Problem details:
Going down the listing below, print exactly each line from the one with "Mg₂SbN₃ (space group" up to and including the one with "Ta₅Ru₁₄Sn₉ (space group", and skip the rest.
(Data Opens)
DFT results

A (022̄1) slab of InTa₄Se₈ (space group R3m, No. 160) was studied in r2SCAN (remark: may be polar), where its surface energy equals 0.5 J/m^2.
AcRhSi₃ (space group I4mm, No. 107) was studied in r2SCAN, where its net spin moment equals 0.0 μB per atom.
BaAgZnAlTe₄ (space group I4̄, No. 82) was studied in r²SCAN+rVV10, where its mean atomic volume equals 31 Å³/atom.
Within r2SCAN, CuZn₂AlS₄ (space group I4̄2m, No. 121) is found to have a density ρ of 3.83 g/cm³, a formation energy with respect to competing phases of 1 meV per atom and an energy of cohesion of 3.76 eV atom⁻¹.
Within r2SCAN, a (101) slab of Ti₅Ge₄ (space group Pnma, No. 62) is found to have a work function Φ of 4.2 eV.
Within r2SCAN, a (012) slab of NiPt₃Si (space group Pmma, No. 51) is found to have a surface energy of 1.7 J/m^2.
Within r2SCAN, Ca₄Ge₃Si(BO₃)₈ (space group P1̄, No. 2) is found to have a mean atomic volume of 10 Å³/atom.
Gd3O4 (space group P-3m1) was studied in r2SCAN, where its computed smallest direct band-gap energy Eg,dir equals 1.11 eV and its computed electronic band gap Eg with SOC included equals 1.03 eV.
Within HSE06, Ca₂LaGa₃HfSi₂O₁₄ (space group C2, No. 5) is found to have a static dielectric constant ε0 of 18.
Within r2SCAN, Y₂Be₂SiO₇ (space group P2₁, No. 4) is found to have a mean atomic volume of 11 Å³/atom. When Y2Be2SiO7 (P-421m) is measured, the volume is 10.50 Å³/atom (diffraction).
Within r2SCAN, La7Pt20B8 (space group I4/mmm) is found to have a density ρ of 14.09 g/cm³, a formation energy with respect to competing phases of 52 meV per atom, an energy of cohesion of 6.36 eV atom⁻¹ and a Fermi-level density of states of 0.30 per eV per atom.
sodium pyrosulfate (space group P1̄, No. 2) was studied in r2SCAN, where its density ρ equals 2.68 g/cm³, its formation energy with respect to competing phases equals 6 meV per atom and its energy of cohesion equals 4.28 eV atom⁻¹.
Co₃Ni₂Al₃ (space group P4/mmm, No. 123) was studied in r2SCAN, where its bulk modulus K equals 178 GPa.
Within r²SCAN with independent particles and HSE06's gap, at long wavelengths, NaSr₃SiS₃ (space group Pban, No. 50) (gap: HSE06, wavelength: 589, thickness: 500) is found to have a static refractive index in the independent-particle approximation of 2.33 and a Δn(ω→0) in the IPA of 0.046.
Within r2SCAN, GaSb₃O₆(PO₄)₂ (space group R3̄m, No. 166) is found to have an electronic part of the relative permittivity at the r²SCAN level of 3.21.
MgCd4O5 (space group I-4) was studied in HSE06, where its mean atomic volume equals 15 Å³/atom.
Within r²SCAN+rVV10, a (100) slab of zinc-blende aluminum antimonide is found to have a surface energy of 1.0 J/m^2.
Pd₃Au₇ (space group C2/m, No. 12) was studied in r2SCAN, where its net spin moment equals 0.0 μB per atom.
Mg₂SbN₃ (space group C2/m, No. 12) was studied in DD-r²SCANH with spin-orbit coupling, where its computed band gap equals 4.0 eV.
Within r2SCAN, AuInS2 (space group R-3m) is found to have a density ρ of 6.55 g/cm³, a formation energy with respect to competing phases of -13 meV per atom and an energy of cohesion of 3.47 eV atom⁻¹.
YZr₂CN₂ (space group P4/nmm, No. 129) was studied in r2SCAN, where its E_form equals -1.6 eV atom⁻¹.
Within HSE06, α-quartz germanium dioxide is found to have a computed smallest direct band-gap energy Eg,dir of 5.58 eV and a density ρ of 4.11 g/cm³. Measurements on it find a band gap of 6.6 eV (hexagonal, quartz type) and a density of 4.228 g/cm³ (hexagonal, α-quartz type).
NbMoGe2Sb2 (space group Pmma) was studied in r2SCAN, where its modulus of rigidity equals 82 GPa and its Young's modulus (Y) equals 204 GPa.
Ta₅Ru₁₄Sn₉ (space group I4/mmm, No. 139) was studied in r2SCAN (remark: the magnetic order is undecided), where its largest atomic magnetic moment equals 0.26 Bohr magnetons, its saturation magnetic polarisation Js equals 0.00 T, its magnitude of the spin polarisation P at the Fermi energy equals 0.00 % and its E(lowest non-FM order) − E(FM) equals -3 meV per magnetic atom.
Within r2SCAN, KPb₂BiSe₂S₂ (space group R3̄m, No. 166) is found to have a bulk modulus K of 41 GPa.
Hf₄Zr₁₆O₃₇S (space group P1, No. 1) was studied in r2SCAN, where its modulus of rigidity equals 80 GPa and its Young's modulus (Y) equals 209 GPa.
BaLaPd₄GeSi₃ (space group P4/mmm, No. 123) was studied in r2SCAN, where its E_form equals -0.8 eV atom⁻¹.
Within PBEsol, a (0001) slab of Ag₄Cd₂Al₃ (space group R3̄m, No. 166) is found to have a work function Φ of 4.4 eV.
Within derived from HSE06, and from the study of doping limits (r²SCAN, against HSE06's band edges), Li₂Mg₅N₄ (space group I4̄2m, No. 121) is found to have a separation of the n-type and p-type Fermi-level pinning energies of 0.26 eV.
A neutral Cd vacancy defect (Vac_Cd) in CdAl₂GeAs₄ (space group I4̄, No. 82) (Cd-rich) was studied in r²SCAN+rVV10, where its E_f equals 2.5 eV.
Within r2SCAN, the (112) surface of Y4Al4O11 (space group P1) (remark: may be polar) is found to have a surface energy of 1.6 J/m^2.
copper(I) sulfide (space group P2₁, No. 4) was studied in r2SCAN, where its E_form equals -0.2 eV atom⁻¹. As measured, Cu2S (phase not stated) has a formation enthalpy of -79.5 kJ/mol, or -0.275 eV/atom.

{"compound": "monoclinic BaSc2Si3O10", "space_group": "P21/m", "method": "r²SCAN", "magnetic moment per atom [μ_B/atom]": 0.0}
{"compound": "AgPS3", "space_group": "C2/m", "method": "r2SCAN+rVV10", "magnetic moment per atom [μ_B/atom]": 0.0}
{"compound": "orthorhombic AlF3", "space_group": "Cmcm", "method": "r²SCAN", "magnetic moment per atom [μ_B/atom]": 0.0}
(Data Closes)
Output of the exercise:
Mg₂SbN₃ (space group C2/m, No. 12) was studied in DD-r²SCANH with spin-orbit coupling, where its computed band gap equals 4.0 eV.
Within r2SCAN, AuInS2 (space group R-3m) is found to have a density ρ of 6.55 g/cm³, a formation energy with respect to competing phases of -13 meV per atom and an energy of cohesion of 3.47 eV atom⁻¹.
YZr₂CN₂ (space group P4/nmm, No. 129) was studied in r2SCAN, where its E_form equals -1.6 eV atom⁻¹.
Within HSE06, α-quartz germanium dioxide is found to have a computed smallest direct band-gap energy Eg,dir of 5.58 eV and a density ρ of 4.11 g/cm³. Measurements on it find a band gap of 6.6 eV (hexagonal, quartz type) and a density of 4.228 g/cm³ (hexagonal, α-quartz type).
NbMoGe2Sb2 (space group Pmma) was studied in r2SCAN, where its modulus of rigidity equals 82 GPa and its Young's modulus (Y) equals 204 GPa.
Ta₅Ru₁₄Sn₉ (space group I4/mmm, No. 139) was studied in r2SCAN (remark: the magnetic order is undecided), where its largest atomic magnetic moment equals 0.26 Bohr magnetons, its saturation magnetic polarisation Js equals 0.00 T, its magnitude of the spin polarisation P at the Fermi energy equals 0.00 % and its E(lowest non-FM order) − E(FM) equals -3 meV per magnetic atom.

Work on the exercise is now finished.